In 1975 he organised an exhibition of nonconformist artists in Moscow, a seminal event that defied the enforced tenets of Socialist Realism. After participating in another exhibition of nonconformist art in Leningrad in 1976, he was accused of nationalism and denied the right to reside in Leningrad. Together with his wife Natalia and his daughter Ulyana, Humeniuk moved to Dnipropetrovs'k, where he lived for six years. In 1983 Humeniuk returned to Leningrad, where he was invited to participate in the exhibition of the Group of Fourteen. In 1989 his work was exhibited abroad at the National Archives of Canada in Ottawa, York University in Toronto, and the Ukrainian Museum in New York. His work was later exhibited at the Grand Palais in Paris. In 1993 Humeniuk began to direct a studio at the National Academy of Art devoted to historical painting, a genre he has sought to revive in Ukraine. In 2000 he was named professor of painting and composition.

Humeniuk has held over twenty solo exhibitions and participated in over forty group exhibitions. His work, skillfully combining folkloric content and avant-garde form, is a cornerstone of contemporary Ukrainian art.

ABOUT THE EXHIBITION

This exhibition is hosted by the Cambridge University Library in partnership with Cambridge Ukrainian Studies, a programme of the Department of Slavonic Studies at the University of Cambridge.

The Fair at Sorochyntsi The Potter (1982)

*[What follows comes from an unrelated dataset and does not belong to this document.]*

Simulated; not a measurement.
{"material": "amorphous Nd₀.₆Sc₀.₄O₁.₅ on GaN", "family": "amorphous insulators on GaN and silicon carbide", "design": {"channel": "GaN", "host": "Nd", "guest": "Sc", "share": 0.4, "nitrogen": 0}, "what": "one periodic stack of amorphous Nd₀.₆Sc₀.₄O₁.₅ and GaN(0001), with two interfaces", "formula": "Ga120Nd24Sc16H18N120O69", "method": "Quenched from the melt with the learned potential PET-MAD, and partly relaxed in r²SCAN (our DFT code) with the channel's inner planes held. The barriers use this stack's line-up, HSE06 edges for the channel, and dielectric-dependent PBE0 edges for the vibrating glass. The channel is two mirrored halves, whose backs are capped with hydrogen and face each other across a gap.", "check_against_measurements": {"summary": "Barriers for holes were compared with 18 photoemission values from three groups, mostly of simple oxides on GaN. A change of insulator within one group's values was 0.63 eV off, against 1.03 eV for predicting no change, but among the metal oxides alone it was hardly better than predicting no change. Barriers for electrons failed the same check (1.6 eV off, no better than no change), and oxynitrides, the interface's own dipole and the other properties are unchecked.", "properties": {"barrier for holes": {"bar": "missed, with an error in a change of 0.63 eV, where 0.5 was allowed and predicting no change gives 1.03", "least_change_taken_as_resolved": "0.65 eV"}}, "failed": {"barrier for electrons": "an error in a change of 1.63 eV, against a bar of 0.50 and 1.60 for predicting no change"}}, "known_limit": "Against 12 measured cases on GaN and SiC, ten of this method's conduction edges were within about 0.8 eV, as often high as low. MgO's was about 3 eV too low, and that of an oxide of Al and Ti 1.5 eV too high. So a change in the barrier for electrons between insulators was no better than predicting none. Where our DFT code holds a lanthanide's 4f shell in the core, it uses pslibrary's PAW files with an added f projector. That projector was set by agreement with VASP, so a repeat in VASP isn't wholly independent.", "caveats": ["The learned potential treated Nd as La. DFT has Nd with its 4f shell in the core, so the edges leave out any 4f levels.", "By our own rule, a cell is partly crystallised if its cations' strongest Bragg peak is over half a perfect crystal's. Glassy ones have 0.15 to 0.4 of it, and some lie between.", "The hybrid's gaps of these glasses can miss those of real films by about 2 eV either way. Silica's is 9.9 eV against a measured 8.9 (Afanas'ev and Stesmans, 2000), and MgO's barriers on GaN are 2.3 eV for holes and 0.1 for electrons, against a measured 1.2 and 2.8 (Supardan and colleagues, 2019)."], "quench_ps": 13.8, "partly_crystallised": false, "strongest_bragg_peak_of_the_cations": 0.246, "barriers_ev": {"electrons": 1.57, "holes": 0.584}, "r2scan_gap_at_one_k_point_ev": 2.386, "largest_force_left_ev_angstrom": 0.139, "structure_from_learned_potential": {"lattice_angstrom": [[9.567, 5.524, 0.0], [-9.567, 5.524, 0.0], [0.0, 0.0, 46.738]], "sites_fractional": [["Ga", 0.0028, 0.5029, 0.6012], ["Ga", 0.171, 0.8371, 0.6031], ["Ga", 0.0025, 0.9995, 0.5911], ["Ga", 0.165, 0.3365, 0.5997], ["Ga", 0.3321, 0.6635, 0.5994], ["Ga", 0.3371, 0.1646, 0.599], ["Ga", 0.5005, 0.4972, 0.5982], ["Ga", 0.6656, 0.8297, 0.6044], ["Ga", 0.5014, 0.0047, 0.5999], ["Ga", 0.6742, 0.3387, 0.5992], ["Ga", 0.8341, 0.6691, 0.6015], ["Ga", 0.8357, 0.1682, 0.6012], ["N", 0.1673, 0.6696, 0.587], ["N", 0.3329, 0.998, 0.5859], ["N", 0.1694, 0.1691, 0.5863], ["N", 0.3337, 0.4982, 0.5855], ["N", 0.5033, 0.8353, 0.5883], ["N", 0.5038, 0.3315, 0.5855], ["N", 0.6677, 0.6689, 0.5872], ["N", 0.8319, 0.9974, 0.588], ["N", 0.6709, 0.1682, 0.5865], ["N", 0.8384, 0.5063, 0.5867], ["N", 0.0024, 0.8323, 0.5864], ["N", 0.9988, 0.3344, 0.5864], ["Ga", 0.1664, 0.6671, 0.5453], ["Ga", 0.3328, 0.9988, 0.5446], ["Ga", 0.1695, 0.1695, 0.5436], ["Ga", 0.3336, 0.5002, 0.5442], ["Ga", 0.5007, 0.8335, 0.5456], ["Ga", 0.501, 0.3332, 0.5442], ["Ga", 0.6673, 0.6677, 0.5452], ["Ga", 0.83, 0.9993, 0.5444], ["Ga", 0.667, 0.1669, 0.5448], ["Ga", 0.8343, 0.5009, 0.5449], ["Ga", 0.0006, 0.8302, 0.544], ["Ga", 0.9996, 0.3339, 0.5448], ["N", 0.0, 0.5, 0.531], ["N", 0.1667, 0.8333, 0.531], ["N", 0.0, 0.0, 0.531], ["N", 0.1667, 0.3333, 0.531], ["N", 0.3333, 0.6667, 0.531], ["N", 0.3333, 0.1667, 0.531], ["N", 0.5, 0.5, 0.531], ["N", 0.6667, 0.8333, 0.531], ["N", 0.5, 0.0, 0.531], ["N", 0.6667, 0.3333, 0.531], ["N", 0.8333, 0.6667, 0.531], ["N", 0.8333, 0.1667, 0.531], ["Ga", 0.0, 0.5, 0.4892], ["Ga", 0.1667, 0.8333, 0.4892], ["Ga", 0.0, 0.0, 0.4892], ["Ga", 0.1667, 0.3333, 0.4892], ["Ga", 0.3333, 0.6667, 0.4892], ["Ga", 0.3333, 0.1667, 0.4892], ["Ga", 0.5, 0.5, 0.4892], ["Ga", 0.6667, 0.8333, 0.4892], ["Ga", 0.5, 0.0, 0.4892], ["Ga", 0.6667, 0.3333, 0.4892], ["Ga", 0.8333, 0.6667, 0.4892], ["Ga", 0.8333, 0.1667, 0.4892], ["N", 0.1667, 0.6667, 0.4755], ["N", 0.3333, 1.0, 0.4755], ["N", 0.1667, 0.1667, 0.4755], ["N", 0.3333, 0.5, 0.4755], ["N", 0.5, 0.8333, 0.4755], ["N", 0.5, 0.3333, 0.4755], ["N", 0.6667, 0.6667, 0.4755], ["N", 0.8333, 1.0, 0.4755], ["N", 0.6667, 0.1667, 0.4755], ["N", 0.8333, 0.5, 0.4755], ["N", 0.0, 0.8333, 0.4755], ["N", 1.0, 0.3333, 0.4755], ["Ga", 0.1667, 0.6667, 0.4336], ["Ga", 0.3333, 1.0, 0.4336], ["Ga", 0.1667, 0.1667, 0.4336], ["Ga", 0.3333, 0.5, 0.4336], ["Ga", 0.5, 0.8333, 0.4336], ["Ga", 0.5, 0.3333, 0.4336], ["Ga", 0.6667, 0.6667, 0.4336], ["Ga", 0.8333, 1.0, 0.4336], ["Ga", 0.6667, 0.1667, 0.4336], ["Ga", 0.8333, 0.5, 0.4336], ["Ga", 0.0, 0.8333, 0.4336], ["Ga", 1.0, 0.3333, 0.4336], ["N", 0.0, 0.5, 0.4199], ["N", 0.1667, 0.8333, 0.4199], ["N", 0.0, 0.0, 0.4199], ["N", 0.1667, 0.3333, 0.4199], ["N", 0.3333, 0.6667, 0.4199], ["N", 0.3333, 0.1667, 0.4199], ["N", 0.5, 0.5, 0.4199], ["N", 0.6667, 0.8333, 0.4199], ["N", 0.5, 0.0, 0.4199], ["N", 0.6667, 0.3333, 0.4199], ["N", 0.8333, 0.6667, 0.4199], ["N", 0.8333, 0.1667, 0.4199], ["Ga", 0.0, 0.5, 0.378], ["Ga", 0.1667, 0.8333, 0.378], ["Ga", 0.0, 0.0, 0.378], ["Ga", 0.1667, 0.3333, 0.378], ["Ga", 0.3333, 0.6667, 0.378], ["Ga", 0.3333, 0.1667, 0.378], ["Ga", 0.5, 0.5, 0.378], ["Ga", 0.6667, 0.8333, 0.378], ["Ga", 0.5, 0.0, 0.378], ["Ga", 0.6667, 0.3333, 0.378], ["Ga", 0.8333, 0.6667, 0.378], ["Ga", 0.8333, 0.1667, 0.378], ["N", 0.1667, 0.6667, 0.3643], ["N", 0.3333, 1.0, 0.3643], ["N", 0.1667, 0.1667, 0.3643], ["N", 0.3333, 0.5, 0.3643], ["N", 0.5, 0.8333, 0.3643], ["N", 0.5, 0.3333, 0.3643], ["N", 0.6667, 0.6667, 0.3643], ["N", 0.8333, 1.0, 0.3643], ["N", 0.6667, 0.1667, 0.3643], ["N", 0.8333, 0.5, 0.3643], ["N", 0.0, 0.8333, 0.3643], ["N", 1.0, 0.3333, 0.3643], ["H", 0.3333, 1.0, 0.3425], ["H", 0.1667, 0.1667, 0.3425], ["H", 0.3333, 0.5, 0.3425], ["H", 0.5, 0.8333, 0.3425], ["H", 0.6667, 0.6667, 0.3425], ["H", 0.6667, 0.1667, 0.3425], ["H", 0.8333, 0.5, 0.3425], ["H", 0.0, 0.8333, 0.3425], ["H", 1.0, 0.3333, 0.3425], ["Ga", 0.0024, 0.5022, 0.0013], ["Ga", 0.1661, 0.8347, 0.0106], ["Ga", 0.0071, 0.0015, 0.0016], ["Ga", 0.1719, 0.3315, 0.0005], ["Ga", 0.3392, 0.6644, 0.999], ["Ga", 0.3403, 0.1691, 0.0011], ["Ga", 0.5053, 0.5017, 0.9988], ["Ga", 0.6716, 0.8396, 0.9976], ["Ga", 0.4959, 0.9932, 0.9984], ["Ga", 0.6724, 0.3313, 0.999], ["Ga", 0.834, 0.6639, 0.9985], ["Ga", 0.8406, 0.1672, 0.9997], ["N", 0.1721, 0.6684, 0.0139], ["N", 0.336, 0.0008, 0.0148], ["N", 0.1735, 0.1679, 0.0149], ["N", 0.3376, 0.4993, 0.0133], ["N", 0.5023, 0.8317, 0.0131], ["N", 0.5077, 0.3362, 0.0136], ["N", 0.6705, 0.6708, 0.0121], ["N", 0.8392, 0.0015, 0.0138], ["N", 0.6669, 0.161, 0.0122], ["N", 0.8351, 0.4995, 0.0138], ["N", 0.9965, 0.8291, 0.0153], ["N", 0.0055, 0.3363, 0.0138], ["Ga", 0.1677, 0.6642, 0.0567], ["Ga", 0.3369, 0.0031, 0.057], ["Ga", 0.1677, 0.1672, 0.0561], ["Ga", 0.3343, 0.4998, 0.0553], ["Ga", 0.5009, 0.8332, 0.0549], ["Ga", 0.5019, 0.3348, 0.0553], ["Ga", 0.6669, 0.6676, 0.0545], ["Ga", 0.8331, 0.9999, 0.0554], ["Ga", 0.6669, 0.1661, 0.0547], ["Ga", 0.8328, 0.4999, 0.0555], ["Ga", 0.9965, 0.8324, 0.0571], ["Ga", 0.0005, 0.3329, 0.0556], ["N", 0.0, 0.5, 0.0693], ["N", 0.1667, 0.8333, 0.0693], ["N", 0.0, 0.0, 0.0693], ["N", 0.1667, 0.3333, 0.0693], ["N", 0.3333, 0.6667, 0.0693], ["N", 0.3333, 0.1667, 0.0693], ["N", 0.5, 0.5, 0.0693], ["N", 0.6667, 0.8333, 0.0693], ["N", 0.5, 0.0, 0.0693], ["N", 0.6667, 0.3333, 0.0693], ["N", 0.8333, 0.6667, 0.0693], ["N", 0.8333, 0.1667, 0.0693], ["Ga", 0.0, 0.5, 0.1111], ["Ga", 0.1667, 0.8333, 0.1111], ["Ga", 0.0, 0.0, 0.1111], ["Ga", 0.1667, 0.3333, 0.1111], ["Ga", 0.3333, 0.6667, 0.1111], ["Ga", 0.3333, 0.1667, 0.1111], ["Ga", 0.5, 0.5, 0.1111], ["Ga", 0.6667, 0.8333, 0.1111], ["Ga", 0.5, 0.0, 0.1111], ["Ga", 0.6667, 0.3333, 0.1111], ["Ga", 0.8333, 0.6667, 0.1111], ["Ga", 0.8333, 0.1667, 0.1111], ["N", 0.1667, 0.6667, 0.1248], ["N", 0.3333, 1.0, 0.1248], ["N", 0.1667, 0.1667, 0.1248], ["N", 0.3333, 0.5, 0.1248], ["N", 0.5, 0.8333, 0.1248], ["N", 0.5, 0.3333, 0.1248], ["N", 0.6667, 0.6667, 0.1248], ["N", 0.8333, 1.0, 0.1248], ["N", 0.6667, 0.1667, 0.1248], ["N", 0.8333, 0.5, 0.1248], ["N", 0.0, 0.8333, 0.1248], ["N", 1.0, 0.3333, 0.1248], ["Ga", 0.1667, 0.6667, 0.1667], ["Ga", 0.3333, 1.0, 0.1667], ["Ga", 0.1667, 0.1667, 0.1667], ["Ga", 0.3333, 0.5, 0.1667], ["Ga", 0.5, 0.8333, 0.1667], ["Ga", 0.5, 0.3333, 0.1667], ["Ga", 0.6667, 0.6667, 0.1667], ["Ga", 0.8333, 1.0, 0.1667], ["Ga", 0.6667, 0.1667, 0.1667], ["Ga", 0.8333, 0.5, 0.1667], ["Ga", 0.0, 0.8333, 0.1667], ["Ga", 1.0, 0.3333, 0.1667], ["N", 0.0, 0.5, 0.1804], ["N", 0.1667, 0.8333, 0.1804], ["N", 0.0, 0.0, 0.1804], ["N", 0.1667, 0.3333, 0.1804], ["N", 0.3333, 0.6667, 0.1804], ["N", 0.3333, 0.1667, 0.1804], ["N", 0.5, 0.5, 0.1804], ["N", 0.6667, 0.8333, 0.1804], ["N", 0.5, 0.0, 0.1804], ["N", 0.6667, 0.3333, 0.1804], ["N", 0.8333, 0.6667, 0.1804], ["N", 0.8333, 0.1667, 0.1804], ["Ga", 0.0, 0.5, 0.2223], ["Ga", 0.1667, 0.8333, 0.2223], ["Ga", 0.0, 0.0, 0.2223], ["Ga", 0.1667, 0.3333, 0.2223], ["Ga", 0.3333, 0.6667, 0.2223], ["Ga", 0.3333, 0.1667, 0.2223], ["Ga", 0.5, 0.5, 0.2223], ["Ga", 0.6667, 0.8333, 0.2223], ["Ga", 0.5, 0.0, 0.2223], ["Ga", 0.6667, 0.3333, 0.2223], ["Ga", 0.8333, 0.6667, 0.2223], ["Ga", 0.8333, 0.1667, 0.2223], ["N", 0.1667, 0.6667, 0.236], ["N", 0.3333, 1.0, 0.236], ["N", 0.1667, 0.1667, 0.236], ["N", 0.3333, 0.5, 0.236], ["N", 0.5, 0.8333, 0.236], ["N", 0.5, 0.3333, 0.236], ["N", 0.6667, 0.6667, 0.236], ["N", 0.8333, 1.0, 0.236], ["N", 0.6667, 0.1667, 0.236], ["N", 0.8333, 0.5, 0.236], ["N", 0.0, 0.8333, 0.236], ["N", 1.0, 0.3333, 0.236], ["H", 0.3333, 1.0, 0.2578], ["H", 0.1667, 0.1667, 0.2578], ["H", 0.3333, 0.5, 0.2578], ["H", 0.5, 0.8333, 0.2578], ["H", 0.6667, 0.6667, 0.2578], ["H", 0.6667, 0.1667, 0.2578], ["H", 0.8333, 0.5, 0.2578], ["H", 0.0, 0.8333, 0.2578], ["H", 1.0, 0.3333, 0.2578], ["O", 0.4645, 0.4443, 0.7416], ["Sc", 0.842, 0.311, 0.6631], ["Sc", 0.1916, 0.1612, 0.9412], ["Sc", 0.5201, 0.3426, 0.9403], ["Nd", 0.7354, 0.2375, 0.7897], ["Nd", 0.0367, 0.9429,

Cambridge Ukrainian Studies aims to promote and contribute to the study of Ukraine in the United Kingdom and beyond. It is committed to deepening public understanding of Ukraine and to advancing fresh, innovative approaches to research on the largest country within Europe, a critical crossroads between 'East' and 'West' with a rich historical, linguistic, and cultural inheritance.

This exhibition is the latest in a long line of collaborative projects between Cambridge University Library and the Slavonic academic community. Others include the Library's online bibliographical notes on the seminars hosted by CamCREES, the Cambridge Committee for Russian and East European Studies, and the forthcoming Library exhibition and related academic conference on the Catherine Cooke collection and Soviet design.